The paper tests whether ballooning instability and consequent plasmoid formation in the near-Earth magnetotail can explain auroral beads and substorm onset. It combines a generalized Harris-sheet, resistive MHD framework from the NIMROD code with TREx-ATM auroral mapping to project tail-field-aligned currents to the ionosphere and compare against THEMIS ASI observations for a March 5, 2009 substorm.
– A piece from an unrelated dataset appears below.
DFT results

r2SCAN+rVV10 gives Pd substituting for Au in NiAu3As8 (R-3) (16.7% Pd) an electronic DOS in a window of about ±0.4 eV centered on the Fermi energy of 0.385 states/eV per atom. r2SCAN meta-GGA gives Al5Ni3Pt2 (P4/mmm) an electronic DOS in a window of about ±0.4 eV centered on the Fermi energy of 0.386 states/eV per atom. DFT (PBEsol) predicts that W13TaTi4 (Cm) (pair arrangement: intermediate) has an electronic DOS in a window of about ±0.4 eV centered on the Fermi energy of 0.766 states/eV per atom. MGGAC gives PbY3C (Pm-3m) an electronic DOS in a window of about ±0.4 eV centered on the Fermi energy of 0.431 states/eV per atom. HSEsol gives Al3AgSc4 (Pmmm) an electronic DOS in a window of about ±0.4 eV centered on the Fermi energy of 0.472 states/eV per atom. r2SCAN meta-GGA predicts that magnesium on the indium site in In3Ti2Hf3 (P63/mcm) (Mg doping level: 16.7%) has an electronic DOS in a window of about ±0.4 eV centered on the Fermi energy of 1.095 states/eV per atom. r2SCAN+D3(BJ) predicts that antimony on the tellurium site (site 1 of 2) in Pt4S3Se3Te2 (P1) (1 of 4 replaced) has an electronic DOS in a window of about ±0.4 eV centered on the Fermi energy of 0.293 states/eV per atom. HSE06 hybrid DFT predicts that silicon on the aluminum site (next to 9 Al and 3 Cu) in Al4CuCo (P3m1) (1 of 16 replaced) (remark: doubtful: the cells may be in different spin or electronic states, so their differences needn't come from the stated change) has an electronic DOS in a window of about ±0.4 eV centered on the Fermi energy of 0.297 states/eV per atom, a spin polarization around the Fermi energy of -8.08 %, a M_tot per cell of 6.108 Bohr magnetons and a largest local magnetic moment (spin contribution) of 1.734 Bohr magnetons. r2SCAN+SOC gives Al3AgCo (P3m1) an electronic DOS in a window of about ±0.4 eV centered on the Fermi energy of 0.297 states/eV per atom. WC predicts that a neutral missing aluminum atom (site 2 of 4) in Al8Zr3Y (P3m1) (supercell of 36 atoms) has an electronic DOS in a window of about ±0.4 eV centered on the Fermi energy of 0.579 states/eV per atom. HSE12s gives V7Ti5 (P-3m1) an electronic DOS in a window of about ±0.4 eV centered on the Fermi energy of 1.620 states/eV per atom. r2SCAN meta-GGA predicts that NbTi4ZrN6 (P3m1) has an electronic DOS in a window of about ±0.4 eV centered on the Fermi energy of 0.405 states/eV per atom. HISS gives molybdenum on the tungsten site (site 1 of 3) in W3NbSe6Te2 (Pm) (1 of 6 replaced) an electronic DOS in a window of about ±0.4 eV centered on the Fermi energy of 0.176 states/eV per atom. r2SCAN meta-GGA gives ZrAl8B18 (R-3m) (far pair) an electronic DOS in a window of about ±0.4 eV centered on the Fermi energy of 0.121 states/eV per atom. DFT (PBEsol) predicts that Al2Ti (I4/mmm) has an electronic DOS in a window of about ±0.4 eV centered on the Fermi energy of 0.635 states/eV per atom. r2SCAN-L predicts that Mg substituting for Sc in ScIr3B2 (P6/mmm) (11.1% Mg) (remark: doubtful: the cells may differ in a second way, such as a distortion that only some of them made, so their differences needn't come from the stated change) has an electronic DOS in a window of about ±0.4 eV centered on the Fermi energy of 0.342 states/eV per atom.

A key finding is that a single long-wavelength perturbation cannot reproduce the observed auroral evolution, whereas a double-mode initiation with a shorter-wavelength component yields azimuthally spaced beads, a poleward-expanding arc, and plasmoid formation consistent with observations and in-situ data, implying near-Earth neutral line formation around $10$–$12\,R_E$. The work supports ballooning instability as a plausible onset mechanism and highlights the need for two-fluid/FLR physics in future high-resolution magnetotail-ionosphere coupling models.

Abstract

The nonlinear development of ballooning instability and the subsequently induced plasmoid formation in the near-Earth magnetotail demonstrated in MHD simulations has been proposed as a potential trigger mechanism for substorm onset over the past decade, and their connections to the in-situ satellite and ground all-sky auroral optical observations have been a subject of continued research. In this work, a set of THEMIS substorm onset events with good conjunction of auroral observations has been selected for comparative simulation study, whose pre-onset magnetotail configuration and conditions are inferred from in-situ data and compared with the onset conditions of ballooning instability obtained in our MHD simulations. The evolution of the near-Earth magnetotail is followed, where the signatures of ballooning instability and the plasmoid formation are extracted from simulations and compared with the magnetic fields and flow patterns within the magnetotail region from observation data. The field-aligned current (FAC) density is evaluated at the Earth side boundary of the magnetotail domain of simulation, which is further mapped along magnetic field lines to the auroral ionosphere and compared with the auroral pattern and evolution there in terms of growth rate, dominant wavenumber, and absolute auroral intensities. Such validation efforts are also the first step towards the development of a self-consistent coupling model that includes the magnetotail-ionosphere interaction in the substorm onset process.

Figures (4)

• Figure 1: THEMIS-A (a: upper), THEMIS-D (b: lower left) and THEMIS-E (c: lower right) observations of magnetic field (1st row), ion velocity (2nd row), perpendicular ion velocity (3rd row), ion number density (4th row) and ion/magnetic pressure (5th row) as functions of time during the 2009, March 5 ("20090305") substorm event.
• Figure 2: (a: upper left) The ($X_{\rm GSM}$, $Y_{\rm GSM}$) coordinates of THEMIS satellite orbit trajectories; (b: upper right) the $B_z$ component of magnetic field measured by TH-A (dark solid line) and the fitted value of $B_z$ (blue dashed line), (c: lower left) the lobe magnetic field magnitude $B_{\rm lobe}$ measured by TH-D (red solid line) and TH-E (dark solid line) and the fitted value of $B_{\rm lobe}=40nT$ (blue dashed line), and (d: lower right) the perpendicular (dark solid line) and parallel (green solid line) electron temperature measured by TH-D and the fitted electron temperature (blue dashed line) as functions of time during the 2009, March 5 ("20090305") substorm event.
• Figure 3: ASI observation of auroral emission from 015630 UT to 015918 UT during the 20090305 substorm event .
• Figure 4: Equatorial $B_z(z=0)$ profile as a function of $x$ (upper) and magnetic field streamlines in the meridian plane ($y=0$) (lower).